11 The Mark and the Region
Many Emacs commands operate on an arbitrary contiguous part of the current buffer. To specify the text for such a command to operate on, you set the mark at one end of it, and move point to the other end. The text between point and the mark is called the region. The region always extends between point and the mark, no matter which one comes earlier in the text; each time you move point, the region changes.
Setting the mark at a position in the text also activates it.
When the mark is active, we say also that the region is active; Emacs
indicates its extent by highlighting the text within it, using the
region
face (see Customizing Faces).
This is one of the few faces that has the :extend t
attribute
by default, which implies that the same face is used to highlight the
text and space between end of line and the window border. To
highlight only the text you could set this attribute to nil
.
After certain non-motion commands, including any command that
changes the text in the buffer, Emacs automatically deactivates
the mark; this turns off the highlighting. You can also explicitly
deactivate the mark at any time, by typing C-g
(see Quitting and Aborting).
The above default behavior is known as Transient Mark mode. Disabling Transient Mark mode switches Emacs to an alternative behavior, in which the region is usually not highlighted. See Disabling Transient Mark Mode.

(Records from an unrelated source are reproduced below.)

Computed values

Q: What does r2SCAN+rVV10 give for Sn4Sb3 (C2/m)?
A: The ρ is 6.94 g/cm^3, the formation energy ΔEcp relative to the most competing phases is 27 meV atom⁻¹, the cohesive energy is 3.16 eV atom⁻¹ and the N(EF) is 0.43 per eV per atom.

crystal	symmetry	theory	volume, as a learned potential alone relaxes it [Å³ per atom]	formation energy, as a learned potential alone relaxes it [eV per atom]	energy above rivals, as a learned potential alone relaxes it [meV per atom]
Na2AuBO4	C2/c	a learned potential, which relaxed it where DFT didn't	16.34	-1.583	125
CoBeB	Fdd2, #43	a learned potential, which relaxed it where DFT didn't	7.49	-0.190	95
YO2H	Pca21, #29	a learned potential, which relaxed it where DFT didn't	10.60	-2.948	18
MnAsF8	C2, #5	a learned potential, which relaxed it where DFT didn't	12.00	-2.335	70
Fe2AsO5	I41/amd	the learned potential PET-OMATPES, at its own relaxed structure and not DFT's	12.13	-1.433	8
MoNiAs	P-62m	the learned potential PET-OMATPES, at its own relaxed structure and not DFT's	13.32	-0.192	43
CuScTeSe3	P21, #4	the learned potential PET-MAD, at its own relaxed structure and not DFT's	23.70	-0.704	189
Ba2SrV2O8	P-1, #2	a learned potential, which relaxed it where DFT didn't	14.97	-3.096	3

First-principles data

Formula & Space group & System & Theory & Remark & Calculated band gap [eV] & experiment \\
\hline
CdAl2O4 & P21/m & +2% biaxial strain in the (001) plane & PBEsol & - & 2.4 & - \\
PtRu₂Nb & No. 123 & - & LDA & - & 0.0 & - \\
In₄Ir₂Mn & No. 166 & - & PBEsol & not the ground state & 0.0 & - \\
PtSiGe & No. 131 & - & PBEsol & - & 0.0 & - \\
LiFeBr2I2 & C2 & -1.5% biaxial strain in the (001) plane & HSEsol & - & 2.6 & - \\
LiAlS₂ (lithium aluminum disulfide) & No. 166 & - & HSE06 & - & 2.9 & - \\
Ga₂TeSe & No. 186 & - & SOGGA11-X & - & 2.8 & GaTe0.5Se0.5 (alloy, monoclinic, C2/m): band gap 1.8 eV (nanostructure, photoluminescence) \\
β-quartz silicon(IV) oxide & - & - & LDA & - & 5.5 & SiO2 (amorphous, fused silica): band gap 9.0 eV (298 K) \\
PdNiK₄S₄ & No. 12 & ε_biax = -2.4% in the (001) plane & HSE06 & - & 2.2 & - \\
Pd₃Mo & No. 166 & - & HSE06 & - & 0.0 & - \\
Co₂NbTaSi₄ & No. 115 & - & HSE06 & - & 0.0 & - \\
GeSb₆S₁₀ & No. 166 & under 0.5 GPa pressure & B1WC & - & 0.9 & - \\
C₁₂H₁₂Br₂Cl₂CuN₂ & No. 2 & biaxially strained by +3% in the (001) plane, cell otherwise fixed & r2SCAN+D4 & - & 1.3 & - \\
Co2Pt5Ni3 & C2/m & +0.8% biaxial strain in the (001) plane & PBEsol+DMFT & - & 0.0 & - \\
Ba₂Ge₂AsP₃ & No. 5 & - & vdW-DF-C09 & - & 0.2 & - \\
Sc₃As₂Se & No. 164 & - & HSE06 & - & 0.0 & - \\
monoclinic benzene (C₆H₆) & No. 14 & under 1.5 GPa pressure & non-SCC DFTB+LJ (tight binding) & - & 5.4 & - \\
BiInAu₃ & No. 156 & ε_biax = +2% in the (0001) plane & WC & - & 0.0 & - \\
SrP3 & C2/m & - & AM05 & - & 0.0 & - \\
Rh5Fe & P4/mmm & at 15 GPa & optB88-vdW & not the ground state & 0.0 & - \\
PdTe₂ (palladium ditelluride) & No. 205 & under 4 GPa pressure & r2SCAN & - & 0.0 & PdTe2 (P-3m1) at ambient pressure: band gap 0 eV (a metal, no gap) \\
Ga₃Al₅P₄As₄ & No. 1 & - & HSE06 & - & 0.0 & - \\
Cd₆S₅Te & No. 146 & +1% [11̄00] uniaxial strain, lateral dimensions fixed & r2SCANh & - & 1.9 & - \\
VNbO₅ & No. 129 & -1% strain applied along the [001] axis & r2SCAN & - & 2.1 & - \\
Sn₂SBr₂ & No. 166 & - & LDA & - & 0.7 & - \\
NaHSe (sodium hydroselenide) & No. 9 & - & B3PW91 & - & 4.0 & - \\
MgZn₃O & No. 221 & - & HSE06 & - & 0.0 & - \\
InGa5Te3Se3 & Cm & at 1 GPa & HSEsol & - & 1.5 & - \\
NiPd₂RhFe₄ & No. 123 & - & AM05 & - & 0.0 & - \\
AgMg₂F₅ & No. 63 & ε_biax = -2% in the (001) plane & HISS+SOC & - & 5.3 & - \\
In₄B₃P₆Sb & No. 160 & - & PBEsol & - & 0.0 & - \\
A15 Nb3Sn & Pm-3n & +2% biaxial strain in the (001) plane & LDA (VWN) & - & 0.0 & unstrained Nb3Sn (A15, Pm-3n): band gap 0 eV (a metal, no gap) \\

Simulation summary

| formula | symmetry | functional | volume [Å³/atom] | experiment |
|---|---|---|---|---|
| nickel phosphorus trisulfide | C2/m, monoclinic | BEEF-vdW | 20.2 | - |
| wurtzite CdS | P63mc | BEEF-vdW | 26.6 | volume 25.12 Å³/atom (diffraction) |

Computed values

otherwise H-covered Si(110), band of the Ge-Si stretch of SiH2 bonded to Cl and Ge (mixed with the motion of the slab's own bonds; one mode per cell) at the reacting site before the step SiH2Cl* → SiH* + HCl(g) (at two bonded surface atoms (Ge-SiH2Cl and Ge-H)), 1.3 nm² cell; r²SCAN+rVV10 (remark: not checked against measurements; this method's intensities are noisy on Si and Ge, and weak ones by twofold or more; less sure, as it couples to atoms that were held); I_IR per cell (E ⊥ surface): 0.0 km/mol
CHNC(CH3)NC/Ru(0001) adsorption system; r²SCAN+rVV10//rev-vdW-DF2 (remark: the same calculation in rev-vdW-DF2 missed its lab check); formation energy (gas-phase references: CH4, NH3, H2): 4.88 eV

Setting the mark in one buffer has no effect on the marks in other
buffers. When you return to a buffer with an active mark, the mark is
at the same place as before. When multiple windows show the same
buffer, they can have different values of point, and thus different
regions, but they all share one common mark position. See Multiple Windows.
Ordinarily, only the selected window highlights its region; however,
if the variable highlight-nonselected-windows
is
non- nil
, each window highlights its own region.
There is another kind of region: the rectangular region. See Rectangles.